Segment Start: PASSAGE SHOWN

Chris Christie declares his campaign for president today.


He's a former New Jersey governor who has a very particular history with Donald Trump. In 2016, Christie became one of the first mainstream Republicans to endorse Trump for president. He even led Trump's presidential transition team until Trump fired him. He's been a critic since then.


CHRIS CHRISTIE: If we put him back in the White House, the reruns will be worse than the original show was.

INSKEEP: And today in New Hampshire, Christie joins the Republican race that Trump is leading.

MARTIN: With us now to tell us more about all this is Josh Rogers, political reporter for New Hampshire Public Radio. Josh, good morning.

JOSH ROGERS, BYLINE: Good morning to you.

MARTIN: So Chris Christie has pitched himself as a candidate willing to take on Donald Trump. How compelling does that sound for the voters in New Hampshire?

Segment End: PASSAGE SHOWN

INSTRUCTIONS =
1) According to the passage on Chris Christie's campaign, which news outlet does Josh Rogers work for as a political reporter?
2) Using the passage on Chris Christie's campaign, explain in one to three sentences what makes his history with Donald Trump "very particular".

Segment Start: SUPPLIED DATA

B -0.251 -2.788 3.576
C -1.611 -8.402 4.08
C 2.772 -5.592 4.073
C -6.308 -5.547 4.149
C -1.601 -2.791 4.069
C -5.007 -8.463 4.376
B 1.944 -8.383 4.416
B -6.76 -8.346 4.424
B -4.888 -5.8 4.431
C -9.453 -5.594 4.381
C -0.61 -5.589 4.436
C -5.072 -2.786 4.373
B -2.428 -0.004 4.412
B -2.229 -5.58 4.564
B -1.556 -9.764 4.946
B 2.831 -6.953 4.933
B 2.867 -4.226 4.942
B -1.559 -1.434 4.934
B -1.522 -7.068 4.988
B -6.206 -6.794 5.035
B -5.966 -4.23 4.958
B -1.497 -4.117 4.985
B -4.496 -7.211 5.562
B -4.413 -3.742 5.734
B -4.415 -1.906 5.739
B -4.422 -9.318 5.779
B -8.823 -6.516 5.765
B -0.003 -6.501 5.793
B -8.795 -4.701 5.767
B 0.013 -4.697 5.79
B -3.002 -0.914 5.84
B -3.006 -10.288 5.853
B -7.443 -7.542 5.884
B 1.401 -7.472 5.863
B -2.946 -6.482 5.895
B -2.932 -4.676 5.89
B -7.379 -3.685 5.877
B 1.405 -3.731 5.871
B -1.481 -9.777 6.688
B -5.958 -6.959 6.734
B -1.442 -7.023 6.711
B 2.923 -6.967 6.678
B -5.872 -4.201 6.706
B -1.437 -4.165 6.713
B 2.908 -4.226 6.675
B -1.498 -1.427 6.686
B -4.953 -8.365 7.15
B -9.365 -5.606 7.207
B -0.579 -5.597 7.224
B -4.965 -2.805 7.191
B -6.749 -8.396 7.347
B -11.16 -5.6 7.316
B -6.768 -2.778 7.321
B -2.381 -5.593 7.35
C -1.358 -8.401 7.506
C -5.746 -5.561 7.539
C 3.071 -5.602 7.49
C -1.348 -2.796 7.513
B -2.716 -8.388 7.947
B 1.704 -5.562 7.881
B -7.085 -5.664 7.992
B -2.689 -2.801 7.992
C -4.042 -8.364 8.482
C -8.426 -5.609 8.509
C 0.391 -5.599 8.477
C -4.027 -2.796 8.494
C -7.492 -8.422 8.799
B -0.494 -8.369 8.815
C -11.874 -5.587 8.808
C -3.132 -5.591 8.821
B 3.902 -5.593 8.817
C -7.499 -2.774 8.793
B -0.485 -2.828 8.821

A periodic cell (AsB96C23, atomic moments summing to 0.6 μB), relaxed in r2SCAN:
120
Lattice="-4.8622 0 8.8409 -8.7521 -5.594 -0.0004 8.7521 -5.594 0.0004" pbc="T T T"
B -0.013 -5.595 0.001
B 0.87 -9.75 0.505
B -3.514 -6.991 0.481
B 0.865 -7.03 0.519
B 5.258 -6.936 0.501
B 5.259 -4.251 0.501
B -3.512 -4.197 0.481
B 0.862 -4.157 0.519
B 0.874 -1.436 0.504
B -1.995 -9.322 1.32
B -1.999 -7.53 1.315
B -6.369 -6.498 1.34
B 2.37 -6.486 1.331
B -6.37 -4.691 1.336
B 2.37 -4.705 1.328
B -1.999 -3.66 1.317
B -1.994 -1.869 1.318
B -0.578 -10.286 1.397
B -4.975 -7.538 1.39
B 3.798 -7.438 1.394
B -0.583 -6.505 1.436
B -0.583 -4.681 1.433
B 3.797 -3.747 1.396
B -4.976 -3.647 1.393
B -0.578 -0.901 1.399
B 0.925 -9.765 2.248
B -3.479 -7.159 2.167
B 5.318 -6.936 2.249
B 5.319 -4.251 2.249
B -3.478 -4.029 2.168
B 0.927 -1.423 2.248
B 0.942 -7.018 2.267
B 0.941 -4.169 2.268
B -2.552 -8.445 2.769
B -6.974 -5.592 2.768
B 1.824 -5.593 2.781
B -2.552 -2.742 2.77
B -4.379 -8.455 2.868
B -8.756 -5.593 2.864
B 0.042 -5.594 2.914
B -4.379 -2.733 2.868
C 1.069 -8.394 3.09
C 5.452 -5.594 3.09
C 1.069 -2.794 3.09
As -3.43 -5.593 3.159
B -0.273 -8.4 3.565
B 4.111 -5.593 3.568
B -0.272 -2.787 3.563
C -1.611 -8.396 4.075
C -6.28 -5.593 4.132
C 2.773 -5.593 4.071
C -1.611 -2.789 4.074
C -5.076 -8.408 4.368
B 1.943 -8.392 4.412
C -9.452 -5.593 4.378
B -4.86 -5.601 4.385
C -0.605 -5.592 4.442
B 6.323 -5.595 4.409
C -5.076 -2.78 4.367
B 1.943 -2.797 4.412
B -2.218 -5.591 4.578
B -1.556 -9.759 4.936
B 2.829 -6.96 4.931
B 2.832 -4.229 4.931
B -1.554 -1.428 4.935
B -1.502 -7.07 4.989
B -6.02 -6.923 4.968
B -6.012 -4.264 4.967
B -1.503 -4.115 4.99
B -4.418 -9.277 5.741
B -4.432 -7.415 5.712
B -4.43 -3.769 5.719
B -4.418 -1.912 5.738
B -3.003 -10.275 5.838
B -8.806 -6.5 5.763
B 0.004 -6.5 5.795
B -8.805 -4.692 5.761
B 0.005 -4.692 5.792
B -3.004 -0.911 5.839
B -7.399 -7.505 5.871
B 1.4 -7.474 5.861
B -2.94 -6.496 5.9
B -2.939 -4.686 5.899
B -7.396 -3.683 5.873
B 1.399 -3.713 5.862
B -1.49 -9.768 6.684
B -5.895 -6.976 6.711
B -1.442 -7.022 6.717
B 2.918 -6.97 6.674
B -5.892 -4.211 6.712
B -1.441 -4.166 6.718
B 2.918 -4.216 6.675
B -1.49 -1.419 6.683
B -4.968 -8.373 7.185
B -9.369 -5.594 7.202
B -0.572 -5.593 7.224
B -4.968 -2.813 7.186
B -6.767 -8.409 7.321
B -11.166 -5.593 7.312
B -6.768 -2.779 7.321
B -2.377 -5.594 7.355
C -1.353 -8.396 7.509
C -5.749 -5.594 7.526
C 3.055 -5.594 7.481
C -1.353 -2.792 7.509
B 1.708 -5.593 7.945
B -2.696 -8.391 7.984
B -7.091 -5.594 7.997
B -2.696 -2.799 7.985
C -4.035 -8.381 8.487
C -8.43 -5.593 8.504
C 0.383 -5.592 8.488
C -4.035 -2.804 8.487
C -7.502 -8.419 8.79
B -0.49 -8.364 8.814
C -11.881 -5.592 8.801
C -3.135 -5.593 8.819
B 3.896 -5.594 8.815
C -7.501 -2.766 8.79
B -0.49 -2.825 8.813

A periodic cell (AsB96C23, charge +3), relaxed in r2SCAN:
120
Lattice="-4.8622 0 8.8409 -8.7521 -5.594 -0.0004 8.7521 -5.594 0.0004" pbc="T T T"
B 0.882 -9.754 0.523
B -3.531 -6.993 0.475
B 0.853 -7.036 0.52
B 5.259 -6.933 0.492
B 5.262 -4.258 0.492
B -3.529 -4.198 0.476
B 0.85 -4.152 0.522
B 0.884 -1.432 0.522
B -1.984 -9.32 1.333
B -2.014 -7.513 1.33
B -6.343 -6.513 1.314
B 2.356 -6.485 1.329
B -6.344 -4.676 1.313
B 2.356 -4.708 1.326
B -2.014 -3.68 1.332
B -1.982 -1.874 1.328
B -0.541 -10.287 1.438
B -4.985 -7.569 1.36
B 3.79 -7.421 1.384
B -0.598 -6.505 1.429
B -0.598 -4.682 1.428
B 3.788 -3.767 1.384
B -4.982 -3.62 1.365
B -0.542 -0.897 1.44
B -3.524 -7.174 2.173
B 5.32 -6.928 2.242
B 5.319 -4.262 2.241
B -3.52 -4.021 2.177
B -7.764 -7.013 2.274
B 0.931 -7.017 2.263
B -7.765 -4.174 2.276
B 0.931 -4.172 2.264
B -2.567 -8.447 2.769
B -6.808 -5.593 2.763
B 1.807 -5.594 2.783
B -2.566 -2.743 2.769
B -4.386 -8.48 2.856
B -8.669 -5.593 2.922
B 0.012 -5.595 2.892
B -4.383 -2.711 2.857
C 1.07 -8.39 3.088
As -3.713 -5.598 3.127
C 5.464 -5.595 3.087
C 1.072 -2.8 3.085
B -0.284 -8.403 3.543
B 4.117 -5.594 3.543
B -0.282 -2.782 3.54
C -1.626 -8.392 4.063
C -5.699 -5.596 4.058
C 2.777 -5.593 4.061
C -1.624 -2.792 4.062
C -5.077 -8.423 4.359
B 1.931 -8.369 4.392
C -9.429 -5.594 4.385
C -0.696 -5.589 4.389
C -5.079 -2.759 4.358
B 1.932 -2.822 4.391
B -2.415 -0.002 4.397
B -2.373 -5.59 4.522
B -1.548 -9.756 4.928
B -1.566 -7.059 4.934
B -5.906 -6.995 4.903
B 2.821 -6.945 4.928
B -5.902 -4.194 4.903
B 2.826 -4.242 4.926
B -1.563 -4.125 4.936
B -1.545 -1.431 4.929
B -4.506 -5.566 5.212
B -4.405 -9.31 5.745
B -0.065 -6.507 5.75
B -8.795 -4.697 5.748
B -4.405 -1.877 5.744
B -2.984 -10.283 5.833
B -7.373 -7.465 5.82
B -4.457 -7.501 5.754
B 1.372 -7.489 5.836
B -8.795 -6.493 5.751
B -0.062 -4.683 5.751
B -7.372 -3.722 5.825
B -4.456 -3.687 5.757
B 1.375 -3.698 5.838
B -2.984 -0.902 5.836
B -2.992 -6.478 5.898
B -2.985 -4.7 5.898
B -1.478 -9.764 6.676
B -5.893 -6.982 6.704
B -1.483 -7.028 6.711
B 2.908 -6.965 6.683
B -5.892 -4.205 6.709
B -1.479 -4.157 6.714
B 2.911 -4.221 6.681
B -1.476 -1.421 6.677
B -4.977 -8.385 7.214
B -9.354 -5.592 7.196
B -0.613 -5.593 7.209
B -4.978 -2.799 7.217
B -6.789 -8.404 7.308
B -11.146 -5.593 7.311
B -6.788 -2.782 7.312
B -2.394 -5.593 7.381
C -1.367 -8.388 7.492
C -5.747 -5.594 7.503
C 3.048 -5.591 7.509
C -1.369 -2.797 7.495
B -2.695 -8.415 8.019
B -7.095 -5.596 7.998
B 1.705 -5.592 7.987
B -2.696 -2.771 8.021
C -4.041 -8.39 8.5
C -8.43 -5.594 8.509
C 0.357 -5.596 8.456
C -4.042 -2.796 8.502
C -7.509 -8.405 8.787
B -0.491 -8.35 8.797
B -13.59 -5.593 8.838
C -11.863 -5.593 8.801
B -4.882 -5.594 8.839
C -3.157 -5.593 8.823
C -7.51 -2.784 8.789
B -0.49 -2.843 8.796

A periodic cell (AsB96C23, charge +2, atomic moments summing to 0.7 μB), relaxed in r2SCAN:
120
Lattice="-4.8622 0 8.8409 -8.7521 -5.594 -0.0004 8.7521 -5.594 0.0004" pbc="T T T"
B -0.017 -5.595 0.001
B 0.869 -9.749 0.506
B -3.527 -6.986 0.488
B 0.861 -7.031 0.517
B 5.256 -6.938 0.501
B 5.259 -4.251 0.5
B -3.524 -4.203 0.489
B 0.858 -4.157 0.518
B 0.871 -1.437 0.505
B -1.994 -9.315 1.326
B -2.01 -7.516 1.329
B -6.366 -6.509 1.33
B 2.367 -6.486 1.324
B -6.367 -4.679 1.329
B 2.366 -4.706 1.322
B -2.009 -3.675 1.333
B -1.994 -1.876 1.324
B -0.572 -10.284 1.409
B -4.983 -7.546 1.382
B 3.792 -7.435 1.389
B -0.588 -6.505 1.436
B -0.589 -4.683 1.434
B 3.791 -3.752 1.39
B -4.983 -3.641 1.386
B -0.571 -0.903 1.41
B -3.505 -7.153 2.183
B 5.317 -6.935 2.247
B 5.318 -4.253 2.246
B -3.503 -4.034 2.186
B 0.941 -1.427 2.25
B 0.938 -9.762 2.253
B 0.942 -7.018 2.262
B 0.941 -4.171 2.262
B -2.564 -8.442 2.771
B -6.937 -5.593 2.763
B 1.824 -5.594 2.776
B -2.563 -2.745 2.774
B -4.385 -8.462 2.859
B -8.735 -5.594 2.883
B 0.043 -5.595 2.907
B -4.385 -2.726 2.861
C 1.068 -8.394 3.087
C 5.46 -5.594 3.085
C 1.067 -2.796 3.084
As -3.493 -5.596 3.187
B -0.281 -8.402 3.547
B 4.116 -5.594 3.548
B -0.281 -2.784 3.546
C -1.617 -8.396 4.068
C -6.157 -5.596 4.11
C 2.779 -5.593 4.065
C -1.616 -2.788 4.069
C -5.09 -8.421 4.35
B 1.934 -8.368 4.395
C -9.445 -5.593 4.38
C -0.609 -5.591 4.428
B 6.327 -5.594 4.402
C -5.089 -2.763 4.353
B 1.933 -2.822 4.393
B -2.227 -5.592 4.553
B -4.746 -5.595 4.708
B -1.553 -9.757 4.93
B -5.969 -6.974 4.932
B 2.824 -6.951 4.927
B -5.963 -4.215 4.934
B 2.828 -4.236 4.925
B -1.551 -1.429 4.93
B -1.506 -7.074 4.968
B -1.508 -4.113 4.969
B -4.409 -9.274 5.722
B -4.442 -7.419 5.714
B -4.441 -3.77 5.721
B -4.41 -1.914 5.723
B -2.996 -10.274 5.831
B -8.807 -6.494 5.757
B -0.014 -6.507 5.781
B -8.806 -4.695 5.755
B -0.013 -4.684 5.78
B -2.996 -0.911 5.834
B -7.392 -7.481 5.856
B 1.393 -7.487 5.851
B -2.933 -6.482 5.887
B -2.934 -4.701 5.886
B -7.391 -3.705 5.858
B 1.394 -3.7 5.852
B -5.825 -9.803 6.672
B -1.487 -9.766 6.681
B -5.901 -6.97 6.719
B -1.454 -7.03 6.716
B -5.9 -4.215 6.721
B -1.453 -4.158 6.717
B -5.828 -1.382 6.675
B -1.487 -1.42 6.68
B -4.971 -8.359 7.196
B -9.367 -5.593 7.201
B -0.582 -5.594 7.22
B -4.973 -2.824 7.2
B -6.778 -8.407 7.318
B -11.161 -5.594 7.311
B -6.778 -2.779 7.321
B -2.382 -5.594 7.361
C -1.354 -8.396 7.505
C -5.759 -5.593 7.52
C 3.052 -5.589 7.483
C -1.356 -2.792 7.504
B -2.69 -8.399 8.002
B -7.102 -5.594 8.014
B 1.713 -5.591 7.983
B -2.691 -2.789 8.002
C -4.037 -8.381 8.486
C -8.441 -5.593 8.511
C 0.373 -5.594 8.481
C -4.037 -2.805 8.488
C -7.507 -8.407 8.793
B -0.49 -8.364 8.81
C -11.874 -5.593 8.804
C -3.145 -5.593 8.816
B 3.9 -5.593 8.821
C -7.508 -2.779 8.796
B -0.49 -2.827 8.809

A periodic cell (AsB96C23, atomic moments summing to 0.6 μB), relaxed in r2SCAN:
120
Lattice="-4.8622 0 8.8409 -8.7521 -5.594 -0.0004 8.7521 -5.594 0.0004" pbc="T T T"
B -4.354 -8.394 0.03
C -2.631 -8.385 0.003
B -0.004 -5.58 0.029
C 1.73 -5.582 0.006
B -4.348 -2.777 0.029
C -2.627 -2.783 0.01
B 0.924 -9.716 0.464
B 0.873 -7.013 0.545
B 0.923 -1.427 0.468
B -3.483 -6.949 0.556
B 5.269 -6.937 0.559
B -3.478 -4.211 0.563
B 5.264 -4.232 0.555
B 0.866 -4.143 0.556
B -0.522 -10.234 1.341
B -6.312 -6.48 1.284
B -6.313 -4.661 1.293
B -0.511 -0.903 1.344
B -1.975 -9.28 1.361
B -4.917 -7.475 1.432
B -1.982 -7.482 1.375
B 2.382 -6.481 1.372
B 2.376 -4.676 1.376
B -4.916 -3.679 1.439
B -1.978 -3.683 1.387
B -1.964 -1.882 1.372
B 3.818 -7.466 1.455
B -0.569 -6.486 1.46
B -0.569 -4.672 1.463
B 3.816 -3.695 1.461
B 1.027 -9.711 2.186
B -7.709 -7.023 2.18
B -3.42 -9.805 2.304
B -3.425 -6.96 2.3
B 0.938 -6.998 2.298
B 5.331 -6.959 2.306
B -3.421 -4.204 2.305
B 0.93 -4.137 2.311
B -8.558 -5.548 2.593
B -6.849 -5.575 2.707
B -2.549 -8.382 2.82
B 1.807 -5.573 2.817
B -2.543 -2.788 2.838
B -4.354 -8.377 2.923
B 0.016 -5.571 2.933
B -4.352 -2.786 2.925
C 1.06 -8.398 3.1
C -3.309 -5.586 3.126
C 5.402 -5.587 3.126
C 1.024 -2.747 3.095
B -0.281 -8.38 3.599
B -4.649 -5.584 3.611
B 4.056 -5.585 3.583
B -0.319 -2.477 3.646
C -1.617 -8.365 4.125
C -6.004 -5.583 4.082
C 2.737 -5.583 4.119
C -1.655 -2.841 4.168
As -9.315 -5.755 4.274
C -5.098 -8.373 4.408
B 1.923 -8.39 4.438
C -0.708 -5.584 4.425
C -5.09 -2.786 4.416
B 1.898 -2.775 4.426
B -2.446 -5.596 4.455
B 6.192 -5.608 4.498
B -1.63 -9.673 5.041
B -1.564 -7.01 4.977
B 2.791 -6.951 4.967
B -5.966 -6.945 4.962
B -5.955 -4.227 4.961
B -1.573 -4.182 4.974
B 2.795 -4.211 4.956
B -1.783 -1.586 5.097
B -4.452 -9.27 5.787
B -4.446 -7.478 5.778
B -0.06 -6.488 5.795
B -0.06 -4.693 5.792
B -4.442 -3.698 5.786
B -4.469 -1.896 5.807
B -3.033 -10.244 5.9
B -7.381 -7.51 5.932
B 1.354 -7.479 5.877
B -3.014 -6.502 5.889
B -3.013 -4.692 5.888
B -8.811 -4.623 5.902
B -7.384 -3.684 5.909
B 1.361 -3.703 5.876
B -8.802 -6.584 5.993
B -3.079 -0.898 5.953
B -5.869 -6.959 6.718
B -1.489 -7.011 6.726
B 2.862 -6.967 6.71
B -5.872 -4.217 6.716
B -1.491 -4.177 6.725
B 2.881 -4.209 6.699
B -1.518 -9.745 6.757
B -1.54 -1.435 6.783
B -4.994 -8.374 7.222
B -0.613 -5.59 7.244
B -5.005 -2.798 7.229
B -9.367 -5.582 7.284
B -6.769 -8.4 7.359
B -11.17 -5.572 7.361
B -2.413 -5.592 7.36
B -6.783 -2.786 7.359
C -5.74 -5.588 7.547
C 3.023 -5.585 7.501
C -1.334 -8.372 7.567
C -1.357 -2.821 7.581
B -2.683 -8.346 8.004
B -7.078 -5.582 8.037
B 1.687 -5.583 8
B -2.7 -2.831 8.028
C -4.026 -8.345 8.482
C 0.354 -5.585 8.526
C -4.045 -2.805 8.494
C -8.41 -5.576 8.561
B -4.829 -11.169 8.785
C -11.852 -5.557 8.789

Segment End: SUPPLIED DATA

RESULTS OF THE TASKS =
1) New Hampshire Public Radio.

2) In 2016, Christie was one of the first mainstream Republicans to endorse Trump for president, and he led Trump's presidential transition team until Trump fired him. He has been a critic since then.